Activity:
Keep every line of the data below that has the string "along" and present those lines.

Stored data
++++++++
compound  symmetry  case  experiment  theory  remark  highest optical phonon frequency at Γ [cm⁻¹]
Bi2SSe2  R-3m  -  -  PET-OMAD-S+D3(BJ) (machine-learned potential)  without LO-TO splitting  219
WAlO4  C2/m  -  -  DFT-r2SCAN  without LO-TO splitting  895
Li$_3$MoO$_3$F$_3$  R3, #146  +2% biaxial strain in the (0001) plane, other dimensions held  -  DFT-r2SCAN  without LO-TO splitting  927
Sr$_3$Ga$_2$SnPb  Imm2, #44  on the lattice of Sr3Ga2SnGe  -  DFT-PBEsol  without LO-TO splitting  271
Cs2Cu2Cl2IBr  Amm2  +3% uniaxial strain along [001]  -  DFT-PBEsol  without LO-TO splitting  252
InGa$_3$N$_3$As  P3m1, #156  -  -  DFT-r2SCAN  without LO-TO splitting  632
Y3PTe2  P-3m1  -  -  PET-OMat-S (machine-learned potential)  without LO-TO splitting  285
HfTiBS  P6$_3$mc, #186  -  -  DFT-PBEsol  without LO-TO splitting  594
Nb4Ir  I4/m  -  -  DFT-HSE06  without LO-TO splitting  271
Cu$_2$SiS$_3$  Cmc2$_1$, #36  -2% uniaxial strain along [100]  -  DFT-PBEsol  without LO-TO splitting  550
CaZnGeSe$_4$  I$\bar{4}$, #82  -  -  PET-MAD-S 1.6 (machine-learned potential)  without LO-TO splitting  287
ordered Ga$_{0.6}$Al$_{0.4}$As$_{0.2}$Sb$_{0.8}$  Imm2, #44  -1.5% uniaxial strain along [010]  -  DFT-r2SCAN  without LO-TO splitting  350
Mg$_4$InSn  P4/mmm, #123  -  -  DFT-PBEsol  without LO-TO splitting  232
CoIr3Sb4Se4  R3  -  -  SevenNet-0 (machine-learned potential)  without LO-TO splitting  185
NbRh  P4/mmm, #123  -  -  HISS  without LO-TO splitting  231
Cu$_2$NiSiS$_3$Te  Cm, #8  -  -  DFT-r2SCAN  without LO-TO splitting  484
Lu2S  P63mc  -  -  SevenNet-l3i5 (machine-learned potential)  without LO-TO splitting  216
La$_3$Y$_3$Bi$_3$Te$_2$Se  Cm, #8  -  -  DFT-PBEsol  without LO-TO splitting  163
CdI2-type SnSe$_2$  -  +1.5% uniaxial strain along [1-100]  -  r2SCAN+D3(BJ)  without LO-TO splitting  248
ordered AuCd$_{0.5}$Zn$_{1.5}$Al$_{0.5}$Ga$_{0.5}$S$_4$  P1, #1  -  -  DFT-r2SCAN  without LO-TO splitting  453
B33 NiTi  Cmcm  -  -  MACE-MPA-0 (machine-learned potential)  without LO-TO splitting  215
α-As$_2$Te$_3$  -  -1% biaxial strain in the (001) plane  unstrained As2Te3 (alpha, monoclinic, C2/m): highest zone-centre phonon = 200 cm⁻¹ (powder, 300 K, Raman spectroscopy)  PET-MAD-S 1.6+D3(BJ) (machine-learned potential)  without LO-TO splitting  201
ordered MgSn$_2$S$_{2.5}$Se$_{0.5}$  Pmm2, #25  -  -  DFT-PBEsol  without LO-TO splitting  284
Heusler MnFe$_2$Si  -  -1.6% biaxial strain in the (110) plane  -  DFT-PBEsol  without LO-TO splitting  387
Al$_3$NAs$_2$  I$\bar{4}$m2, #119  at 16 GPa  -  DFT-PBEsol  without LO-TO splitting  654
ZnGa$_2$Te$_4$  P$\bar{4}$2m, #111  -  -  DFT-r2SCAN  without LO-TO splitting  228
MoPt2-type WPt$_2$  -  +2% biaxial strain in the (001) plane  -  EAM (force field)  without LO-TO splitting  139
ordered Hf$_{0.5}$Ti$_{0.5}$SeTe  P$\bar{3}$m1, #164  +1.5% uniaxial strain along [11-20], other dimensions held  -  r2SCAN+D3(BJ)  without LO-TO splitting  268
Rb$_2$NiBr$_5$  I4mm, #107  -  -  DFT-PBEsol  without LO-TO splitting  283
NbW$_4$Mo  C2/m, #12  +3% uniaxial strain along [010], other dimensions held  -  DFT-r2SCAN  without LO-TO splitting  261
stannite-type Cu$_2$CdSiTe$_4$  -  +0.5% biaxial strain in the (001) plane  -  DFT-PBEsol  without LO-TO splitting  347
VRu2Zn  P4/mmm  -0.5% uniaxial strain along [110]  -  PET-MAD-S 1.6 (machine-learned potential)  without LO-TO splitting  284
++++++++
Output for this exercise:
Cs2Cu2Cl2IBr  Amm2  +3% uniaxial strain along [001]  -  DFT-PBEsol  without LO-TO splitting  252
Cu$_2$SiS$_3$  Cmc2$_1$, #36  -2% uniaxial strain along [100]  -  DFT-PBEsol  without LO-TO splitting  550
ordered Ga$_{0.6}$Al$_{0.4}$As$_{0.2}$Sb$_{0.8}$  Imm2, #44  -1.5% uniaxial strain along [010]  -  DFT-r2SCAN  without LO-TO splitting  350
CdI2-type SnSe$_2$  -  +1.5% uniaxial strain along [1-100]  -  r2SCAN+D3(BJ)  without LO-TO splitting  248
ordered Hf$_{0.5}$Ti$_{0.5}$SeTe  P$\bar{3}$m1, #164  +1.5% uniaxial strain along [11-20], other dimensions held  -  r2SCAN+D3(BJ)  without LO-TO splitting  268
NbW$_4$Mo  C2/m, #12  +3% uniaxial strain along [010], other dimensions held  -  DFT-r2SCAN  without LO-TO splitting  261
VRu2Zn  P4/mmm  -0.5% uniaxial strain along [110]  -  PET-MAD-S 1.6 (machine-learned potential)  without LO-TO splitting  284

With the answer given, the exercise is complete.